■ **Problem to work on**
Look through the lines below; wherever the word "imaginary" appears, copy that line.
BEGIN Listed records
LAK run on CdMg3O4 [Pm-3m] (remark: doubtful) finished: reciprocal of the direction-averaged inverse hole effective mass = 0.649 mₑ
MACE-MPA-0 (machine-learned potential) run on HfTiVN3 [I4mm] finished: atomic volume = 10.2 Å³/atom
LAK run on Pb2W [P6222] finished: calculated band-gap energy = 0.00 eV
rigid-ion Morse (force field) run on Sn2GeSiO8 [Cmmm], +0.75% uniaxial deformation along [010] finished: atomic volume = 10.4 Å³/atom
GGA-PBEsol run on PtSeTe [P3m1], -1.2% uniaxial deformation along [11-20] finished: near-Fermi-level density of states (DOS, window half-width ≈ 0.2 eV) = 0.339 states/eV per atom, E_strain = 1.236 meV/atom, applied uniaxial stress (σ > 0 for tension) = -1.457 GPa
PBE+D3 run on GeSi9C2 [Pm], +1% uniaxial strain along [100] finished: near-Fermi-level density of states (DOS, window half-width ≈ 0.4 eV) = 0.092 states/eV per atom
PET-OMat-S (machine-learned potential) run on AlGa2InAs4 [Cm], +1.5% uniaxial deformation along [001], cell otherwise fixed finished: E_strain = 1.919 meV/atom, applied uniaxial stress (σ > 0 for tension) = 1.605 GPa
PBE+D3(BJ) run on AuBSe2 [P3m1], biaxially strained by -4.5% in the (0001) plane, cell otherwise fixed finished: near-Fermi-level density of states (DOS, window half-width ≈ 0.2 eV) = 0.208 states/eV per atom, E_strain = 62.62 meV/atom, ⟨σ∥⟩ (tension positive) = -13.27 GPa
GGA-PBEsol run on SnSi3O8 [C2] finished: d_min(O–first shell) = 1.618 angstrom, maximum first-shell bond length around oxygen = 1.635 angstrom
SevenNet-l3i5 (machine-learned potential) run on HfSiCSn [P3m1] finished: atomic volume = 19.3 Å³/atom
HSE run on InGaS3 [P63/mmc] finished: calculated min. direct gap = 0.898 eV; vs experiment: InGaS3 (P61): band gap = 2.73 eV (imaging spectroscopic ellipsometry)
SevenNet-0 (machine-learned potential) run on HgCd3S3Se [P3m1] finished: second-order elastic constant C44 = 11.69 GPa, Voigt-Reuss-Hill Poisson ratio ν_VRH = 0.371, longitudinal sound speed in the polycrystalline material = 3.506 km/s, vt (polycrystal) = 1.588 km/s, θD from the mean sound velocity = 177.0 K
PET-OMat-S (machine-learned potential) run on In2B2N3P [P3m1] finished: atomic volume = 12.5 Å³/atom
GGA-PBE run on Co2P [Fm-3m] finished: bulk elastic modulus = 222 GPa
HSE03 run on AlInP2 [R3m], (0001)-plane biaxial strain: +1% finished: calculated band-gap energy = 1.78 eV; vs experiment: In0.5Al0.5P (zincblende random alloy, F-43m): smallest direct gap = 2.6 eV (film, low-temperature optical absorption)
PET-MAD-S 1.6 (machine-learned potential) run on NaAg4Cl5 [C2/m] finished: lowest zone-center optical phonon frequency (negative if imaginary) = 33.95 cm-1
r²SCAN run on Ti3TaSi4 [Pmmm] finished: lattice parameter a = 3.580 angstrom, b-axis lattice constant = 4.377 angstrom, lattice constant c = 7.551 angstrom, calculated density = 6.133 g/cm3, avg. NN distance rNN = 2.595 angstrom, d_min(Ta–first shell) = 2.624 angstrom
GGA-PBEsol run on La5N4P [C2/m] finished: ΔEf = -1.36 eV per atom
PW91 run on cubic perovskite AgMgF3 [Pm-3m] finished: calculated min. direct gap = 2.655 eV
r²SCAN run on PbGe3S4 [Cm] finished: reciprocal of the direction-averaged inverse hole effective mass = 0.327 mₑ
r²SCAN run on Sn4Fe3Ru [R3] finished: magnetization M = 0.73 Bohr magnetons per atom
AM05 run on CdSiBi2 [I-42d] finished: atomic volume = 33.8 Å³/atom
PET-MAD-S 1.6 (machine-learned potential) run on TiHfCN [P3m1] finished: atomic volume = 11.0 Å³/atom
MACE-MPA-0 (machine-learned potential) run on PbCd5Se6 [P3m1] finished: ΔEf = -0.59 eV per atom
r2SCAN+SOC run on Zn4ThC4 [I4/m] finished: near-Fermi-level density of states (DOS, window half-width ≈ 0.2 eV) = 0.741 states/eV per atom
GGA-PBEsol run on AlIr [P63/mmc] finished: atomic volume = 15.5 Å³/atom
GGA-PBEsol run on NbVO4 [P21] finished: near-Fermi-level density of states (DOS, window half-width ≈ 0.4 eV) = 0.441 states/eV per atom, DOS spin polarization near EF = 71.20 %, largest atomic spin magnetic moment = 1.619 μ_B
MACE-MPA-0 (machine-learned potential) run on Mn2PtRu [F-43m] (remark: not the ground state) finished: second-order elastic constant C11 = 97.37 GPa, second-order elastic constant C12 = 179.2 GPa, second-order elastic constant C44 = 55.41 GPa
MACE-MPA-0 (machine-learned potential) run on VRbCl3 [P63/mmc], (0001)-plane biaxial strain: +2.25% finished: E_strain = 2.347 meV/atom, ⟨σ∥⟩ (tension positive) = 0.502 GPa
r²SCAN run on LaSnPt2 [P4/mmm] finished: calculated band-gap energy = 0.00 eV
DFT-LDA run on Pb2RbKO3 [R-3m] finished: ΔEf = -1.45 eV per atom
MS2 run on Bi2O2Se [I4/mmm] finished: lowest zone-center optical phonon frequency (negative if imaginary) = 48.21 cm-1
END Listed records
■ **Written answer**
PET-MAD-S 1.6 (machine-learned potential) run on NaAg4Cl5 [C2/m] finished: lowest zone-center optical phonon frequency (negative if imaginary) = 33.95 cm-1
MS2 run on Bi2O2Se [I4/mmm] finished: lowest zone-center optical phonon frequency (negative if imaginary) = 48.21 cm-1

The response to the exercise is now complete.